I have tried to manipulate the inequality $|g_{a}(x) - g_{a}(y)|$ and i got that $|g_{a}(x) - g_{a}(y)| \le |y-x| |2a+2|$ but this doesn't really give me a value of $\delta$ that works for any $a$. I'm stuck. I also don't really have an intuition for whether it is equicontinuous or not.. is there anything that should hint this to me?
Choose an $\epsilon > 0$ and take $\delta=\frac{\epsilon}{2}$. Let $|y-x|<\frac{\epsilon}{2}$. Then: \begin{align} |g_a(x)-g_a(y)|&=\Big|\frac{1}{(x-a)^2+1}-\frac{1}{(y-a)^2+1}\Big| \\ &=\frac{|y-x|~|y+x-2a|}{[(x-a)^2+1]~[(y-a)^2+1]} \\ & \leq \frac{|y-x|~(|y-a|+|x-a|)}{[(x-a)^2+1]~[(y-a)^2+1]} \\ &=|y-x|~\Big[\frac{|x-a|}{[(x-a)^2+1]~[(y-a)^2+1]}+\frac{|y-a|}{[(x-a)^2+1]~[(y-a)^2+1]}\Big] \end{align} Now if $|x-a|<1$ then $(x-a)^2+1-|x-a|\geq0 \Rightarrow \frac{|x-a|}{[(x-a)^2+1]} \leq 1 \Rightarrow \frac{|x-a|}{[(x-a)^2+1]~[(y-a)^2+1]} \leq 1$.
If $|x-a|\geq 1$ then $|x-a| \leq (x-a)^2 \leq (x-a)^2 +1 \Rightarrow \frac{|x-a|}{[(x-a)^2+1]} \leq 1 \Rightarrow \frac{|x-a|}{[(x-a)^2+1]~[(y-a)^2+1]} \leq 1$.

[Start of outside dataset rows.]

Simulation summary

According to r2SCAN, PdAuTl2 (P-3m1) has a volume of 23.1 Å³/atom.
According to r2SCAN+U+rVV10, In2V2O7 (Fd-3m) has a volume of 10.8 Å³/atom.
At the r2SCAN level, Ta5Mn3 (P-4m2) shows a volume of 16.4 Å³/atom.
At the r2SCAN+rVV10 level, NaNdBr4 (P-1) shows a volume of 30.3 Å³/atom.
According to r2SCAN+U, Cu2MoO4 (I41/amd) has a volume of 14.7 Å³/atom.
At the r2SCAN+rVV10 level, BaIn2P2 (P2_1/m) shows a volume of 27.2 Å³/atom. Experimentally, it has a volume of 26.92 Å³/atom (90 K, diffraction).
At the r2SCAN level, SmPdSn (Pnma) shows a volume of 22.9 Å³/atom. Measurements on it find a volume of 22.48 Å³/atom (diffraction).
According to r2SCAN, K2AgAu (Amm2) has a volume of 33.6 Å³/atom.
At the r2SCAN level, Mg4HgS5 (R3m) shows a volume of 23.3 Å³/atom.
At the r2SCAN level, Ag2HgGeTe4 (I-4) shows a volume of 32.3 Å³/atom.
At the r2SCAN level, ScAl2 (I41/amd) shows a volume of 18.0 Å³/atom.
According to r2SCAN, W3Al8 (C2/m) has a volume of 14.9 Å³/atom.
At the r2SCAN level, Ga3O3N (R-3m) shows a volume of 10.2 Å³/atom.
According to r2SCAN, ScGaO3 (Pna2_1) has a volume of 11.3 Å³/atom.
According to r2SCAN, α-ZnCl2 has a volume of 25.8 Å³/atom. In experiments on ZnCl2 (P21/c), the volume is 25.10 Å³/atom (diffraction).
According to PBEsol, Sc2Si (Pnma) has a volume of 18.9 Å³/atom.
At the r2SCAN level, Ba3Sr4O7 (Immm) shows a volume of 19.0 Å³/atom.
According to r2SCAN, Pr3Pt8Ga3 (C2/m) has a volume of 19.2 Å³/atom.
According to r2SCAN+U, ilmenite-type ZnMnO3 has a volume of 9.8 Å³/atom.
According to r2SCAN, LaMg3Ga2 (C2/m) has a volume of 22.9 Å³/atom.
According to LDA, PrNdSb4 (C2/m) has a volume of 27.9 Å³/atom.
According to r2SCAN, KAuSe (Cmcm) has a volume of 30.0 Å³/atom. Measurements on it find a volume of 29.27 Å³/atom (diffraction).
At the r2SCAN+rVV10 level, Li2Ca3Zn2P4 (P-3m1) shows a volume of 18.9 Å³/atom.
According to r2SCAN+rVV10, Sn4SbSe7 (P-3m1) has a volume of 26.4 Å³/atom.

Computed values

Task: estimate the DFT-PBEsol result for cubic Ag1 Rh2 Sn1 [Fm-3m, cubic].
Answer: resistivity at 300 K 5.6 μΩ cm

Q: What does rigid-ion Morse (force field) give for rhombohedral ordered Ge0.75Si0.25O2 [R-3, rhombohedral]?
A: The volume is 8.7 Å³ per atom.

Q: What does BEEF-vdW give for cubic Ba1 O6 Sr1 Ta1 Tl1 [F-43m, cubic]?
A: The volume is 15.3 Å³ per atom.

Task: estimate the DFT-PBEsol result for CuGa3Bi2Te2 [P-4m2].
Answer: energy of formation -0.07 eV per atom

Task: estimate the hybrid DFT (HSE06) result for MgIn4As4Se [R3m].
Answer: theoretical band gap 0.46 eV

Q: What does DFT-PBEsol give for tetragonal As3 Ga6 P2 Sb1 [P-4m2, tetragonal] (lattice parameters set to In6P2As3Sb values) (remark: without LO-TO splitting)?
A: The top optical phonon is 275 cm⁻¹.

Q: What does hybrid DFT (HSE06) give for hexagonal Ge2 Pd6 Si1 [P-6, hexagonal]?
A: The density of states within about 0.2 eV of the Fermi level is 0.164 states/eV per atom.

Task: estimate the DFT-PBEsol result for InAlSe3 [Cc].
Answer: bulk modulus 27 GPa

Q: What does r2SCAN+rVV10 give for LiMn3S4F2 [P-3m1] (+1% uniaxial strain along [11-20])?
A: The lowest optical phonon at the zone centre (negative if imaginary) is 30.70 cm⁻¹.

Task: estimate the PET-OMAD-S (machine-learned potential) result for tetragonal Ag2 B1 Ga1 S4 [I-4, tetragonal].
Answer: shear modulus (Hill average) 22.10 GPa, Young's modulus (Hill average) 60.84 GPa, elastic constant C11 111.9 GPa, elastic constant C12 73.13 GPa, elastic constant C13 69.75 GPa and elastic constant C33 95.01 GPa

Task: estimate the hybrid DFT (HSE06) result for hexagonal As1 Na2 P1 Rb4 [P-6m2, hexagonal].
Answer: lowest optical phonon at the zone centre (negative if imaginary) 47.27 cm⁻¹

Q: What does DFT (r2SCAN) give for HfSiO4 [I41/amd] (at 5 GPa)?
A: The change in volume is -1.955 %.

Q: What does DFT-PBEsol give for CaCdSn2P4 [I-4] (remark: without LO-TO splitting)?
A: The top optical phonon is 342 cm⁻¹.

Q: What does DFT (r2SCAN) give for trigonal Fe1 Ir2 [P-3m1, trigonal]?
A: The theoretical band gap is 0.00 eV.

When Ga2O3 (β, C2/m) is measured, the smallest direct gap is 4.9 eV (ARPES).
Task: estimate the LC-ωPBE+SOC result for bixbyite gallium oxide.
Answer: theoretical smallest direct gap 10.11 eV

Task: estimate the DFT (r2SCAN) result for tetragonal Al2 In1 Zr1 [P4/mmm, tetragonal].
Answer: energy of formation -0.37 eV per atom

Thus in any case we have $ \frac{|x-a|}{[(x-a)^2+1]~[(y-a)^2+1]} \leq 1$. Similar for $y$ related exdpression. Now from above we get \begin{equation} |g_a(x)-g_a(y)| \leq 2~|y-x|<\epsilon \end{equation} for all $a$.